Filed under: Enterprise Content Management — Admin @ 10:58 am

Capturing Content Under Enterprise Content Management

Enterprise content consists of:

  • Unstructured electronic content such as word-processed documents, spreadsheets, emails, instant messages and such,
  • Rich media content such as audio, video and photographs,
  • Content captured through structured and unstructured electronic forms, and
  • Content in paper-based documents and forms.

All these forms of content contribute to the knowledgebase of the enterprise and could also constitute evidence in litigation. Hence it is important to bring all the content under the control of a unified content management system. The process starts with capturing the content that come in all the above formats and sending them to a repository that is accessible from anywhere in the enterprise (or even by external entities like suppliers and customers).

Electronic documents can go directly into the enterprise content repositories once they are categorized appropriately.

Capturing Paper Documents

Moving paper around an enterprise that has geographically widespread operations is not a practical proposition. Time and costs involved, risk of loss during transit, possibility of damage, and security issues make such movement unsuitable.

Instead, paper documents are scanned into digital images, and processed further using technologies such as Optical Character Recognition into machine-readable text documents. Reliability is important for OCR, as there is the possibility that similar characters might be converted wrongly, leading to unintelligible content.

This conversion of paper into electronic documents can take place centrally, or in a distributed fashion at the locations where the documents originate.

One major source of paper documents is the mailroom. Enterprise mailrooms can use advanced equipment that automates the process of extracting documents from envelopes, scanning them and converting scanned images into machine-readable text. With minimal operator intervention, the mail documents can be sorted and categorized for storage in the content repository, making them accessible from anywhere in the world.

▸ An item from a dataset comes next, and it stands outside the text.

Calculated properties

crystal  space group  theory  density [g/cm³]  mean distance to the nearest neighbour [Å]  lattice constant a [Å]  lattice constant c [Å]  mean distance from the Mg site to its 2 nearest neighbours [Å]
Mg2PAt  I-42d  r²SCAN  3.818  2.612  6.380  12.38  2.451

Categorization and Indexing

The vast collection of documents in the enterprise repository would be useless unless each document is categorized in a meaningful way and the document collection is indexed.

Indexing attaches metadata to each document and makes it findable whenever it is relevant to a query. Users would then be able to search the enterprise content to extract the information they want.

Enterprise Content Management systems can store all enterprise data in a separate repository of its own, such as a data warehouse, or use XML-based tools to make data in disparate repositories (of different applications) look like it comes from a single source.

Either way, authorized persons would now be able to access relevant enterprise content from their workstations or mobile devices from wherever they happen to be located.

It is important to provide such access and improve findability of the content to enable informed decision making across the enterprise as a whole.

In an Enterprise Content Management environment, capturing content is not a simple task. The capture functionality must deal with issues like huge volumes, varying document formats, numerous originating points, different languages and difficult to scan/read documents.

The strategies and tools selected for content capture must tackle these problems, and must be tailored to the specific needs and environments of the organizations.